Reiman’s choice of Park City is more deliberate. A visual anthropologist who explores and deconstructs the visual apparatus Americans use to define themselves, he came West from his New York home to explore American stereotypes of Native Americans. He comes to Park City after a monthlong residency in Wyoming, where he began his current film project. A Native American (half Creek, half Navajo) he met there played out the role Reiman had scripted of an individual working through, against and around stereotypes placed on Native Americans. In Park City, Reiman will be shooting additional material and editing the work. He has opened himself to the possibilities this month will present to him and hasn’t given himself any sort of deadline with the project. “There’s a point where dreaming ends, reality comes in and you have to roll with the punches,” he says.

Joshua Reiman in his workspace at Spiro arts

Artifacts to inspire Joshua Reiman

McDiarmid also came West on purpose, mostly because Ohio, where he is from, is very short on desert and the desert is crucial to the Trickster, a piece he has been working on for more than twenty years. When he was 18, McDiarmid too went and spent time with the Australian Aborigines. He describes it as a magical, if eye-opening, experience. He had the rare opportunity to live in the desert, hunting by spear with his “brethren.” But he found couldn’t stop thinking about ice cream. Twenty years later we have Trickster, an Arabian-nights-styled moon-lander and Popsicle-dispenser McDiarmid plans on launching into desert environments to allow the lucky visitors who stumble upon it a refreshing treat and the chance to be on both ends of a system of surveillance, and contribute to Trickster lore through an interactive, web-connected computer system.

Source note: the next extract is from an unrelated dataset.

"Al15": 1.754}, "bond_angles_degrees": [107], "iao_charge": -0.92, "O 1s shift, eV": {"HSE06": -1.32, "r²SCAN": -1.3, "PBEsol": -1.24}, "parts_of_PBEsol's_shift_eV": {"initial_state": -0.98, "final_state": -0.26}, "change_eV": {"HSE06": -0.25, "r²SCAN": -0.25, "PBEsol": -0.23}, "parts_of_PBEsol's_change_eV": {"initial_state": -0.23, "final_state": 0.0}}, {"atom": "Al16", "which": "bonded to the added H", "place": "4.6 Å into the amorphous Al₂O₃ from interface 2", "bonds_angstrom": {"H236": 1.617, "O113": 1.725, "O59": 1.742, "O82": 1.819}, "iao_charge": 1.23, "Al 2p shift, eV": {"HSE06": -0.92, "r²SCAN": -0.93, "PBEsol": -0.87}, "parts_of_PBEsol's_shift_eV": {"initial_state": -0.74, "final_state": -0.13}, "change_eV": {"HSE06": -1.27, "r²SCAN": -1.25, "PBEsol": -1.18}, "parts_of_PBEsol's_change_eV": {"initial_state": -1.03, "final_state": -0.15}}, {"atom": "O223", "which": "2.5 Å from the defect's centre", "place": "3.7 Å into the amorphous Al₂O₃ from interface 1", "bonds_angstrom": {"Al32": 1.759, "Al44": 1.775, "Al31": 1.92}, "bond_angles_degrees": [99, 115, 142], "iao_charge": -0.89, "O 1s shift, eV": {"HSE06": -0.85, "r²SCAN": -0.85, "PBEsol": -0.79}, "parts_of_PBEsol's_shift_eV": {"initial_state": -0.71, "final_state": -0.08}, "change_eV": {"HSE06": -1.4, "r²SCAN": -1.39, "PBEsol": -1.3}, "parts_of_PBEsol's_change_eV": {"initial_state": -1.28, "final_state": -0.02}}], "near_atoms_angstrom": {"H236": [0.0, 0.0, 0.0], "Al16": [1.18, -0.77, -0.79], "Al44": [-0.13, 1.75, 0.74], "O167": [-0.96, 2.02, -0.8], "O223": [-0.22, 0.95, 2.33], "O113": [2.42, -0.73, 0.41], "O212": [1.57, 2.23, 0.31], "O123": [-0.74, -1.0, -2.5], "O59": [0.97, -2.47, -1.11], "O230": [-2.76, -0.23, -1.03], "O82": [1.78, -0.07, -2.36], "Al32": [-0.08, -0.62, 3.1], "O177": [-2.68, -0.93, 1.46], "O179": [-0.35, -2.2, 2.33], "Al25": [-2.76, 1.51, -1.04], "O125": [1.77, -0.67, 2.98], "Al27": [0.42, -0.2, -3.54], "O92": [-2.13, -2.98, 0.04]}, "PBEsol's initial-state changes of the near atoms' lines, with no hole, eV": {"Al16 2p": -1.03, "Al44 2p": -0.83, "O167 1s": -0.81, "O223 1s": -1.28, "O113 1s": -0.34, "O212 1s": -0.72, "O123 1s": -0.36, "O59 1s": -0.33, "O230 1s": -0.35, "O82 1s": -0.41, "Al32 2p": -1.0, "O177 1s": -0.06, "O179 1s": -0.32, "Al25 2p": -0.62, "O125 1s": -0.81, "Al27 2p": -0.65}}], "agreement_of_the_functionals_on_the_changes": {"margin": 0.1, "all methods": {"on_each_atom's_sign": {"agree": 6, "disagree": 0}, "on_each_pair's_order": {"agree": 14, "disagree": 0, "too_close_to_tell": 1}}, "r²SCAN against HSE06": {"on_each_atom's_sign": {"agree": 6, "disagree": 0}, "on_each_pair's_order": {"agree": 14, "disagree": 0, "too_close_to_tell": 1}, "mean_difference": 0.00333, "mean_absolute_difference_as_percent_of_the_mean_size": 0.7, "mean_absolute_difference_in_changes_between_atoms_as_percent_of_their_mean_size": 0.7}, "PBEsol against HSE06": {"on_each_atom's_sign": {"agree": 6, "disagree": 0}, "on_each_pair's_order": {"agree": 14, "disagree": 0, "too_close_to_tell": 1}, "mean_difference": 0.0, "mean_absolute_difference_as_percent_of_the_mean_size": 6.9, "mean_absolute_difference_in_changes_between_atoms_as_percent_of_their_mean_size": 7.0}}, "median minutes for one hole on 32 CPUs, with each functional starting from the last one's orbitals": {"PBEsol": 3.1, "r²SCAN": 3.3, "HSE06": 13.2}, "run_times": ["single points of the ground state in VASP, in PBEsol, then r²SCAN, then HSE06, 3 runs (235 to 236 atoms): 1,470 to 2,156 s each on 32 vCPUs (AMD EPYC).", "single points with a core hole in VASP, in PBEsol, then r²SCAN, then HSE06, 18 runs (235 to 236 atoms): 823 to 3,764 s each on 32 vCPUs (AMD EPYC, Intel Xeon)."]}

Duane McDiarmid works on Trickster

Part of the Spiro Arts residency program requires the participants to interact with the local community. Hewitt has already arranged to meet and talk with weavers in the area (to participate contact Kathryn Stedham). Reiman will be presenting a working version of his film to the public on Main Street. And McDiarmid will be hauling the Trickster into a location in Utah, after which he will recede into the distance and allow serendipity to guide hikers or travelers to encounter it on their own. To maintain the spontaneous aspect of the interaction, McDiarmid won’t be disclosing the location, but volunteers who are willing to help him haul materials can go along for the ride and see what happens (contact Kathryn Stedham).

Trickster fills the Spiro Arts workspace

After the residencies are completed in May, Spiro Arts will begin its summerlong series of workshops, which include workshops in June by Doug Braithwaite and Mitch Lyons, July workshops with Court Bennett, Mike Hamby, Daniella Woolf and Kathryn Stedham and a Kid’s ArtLab in August.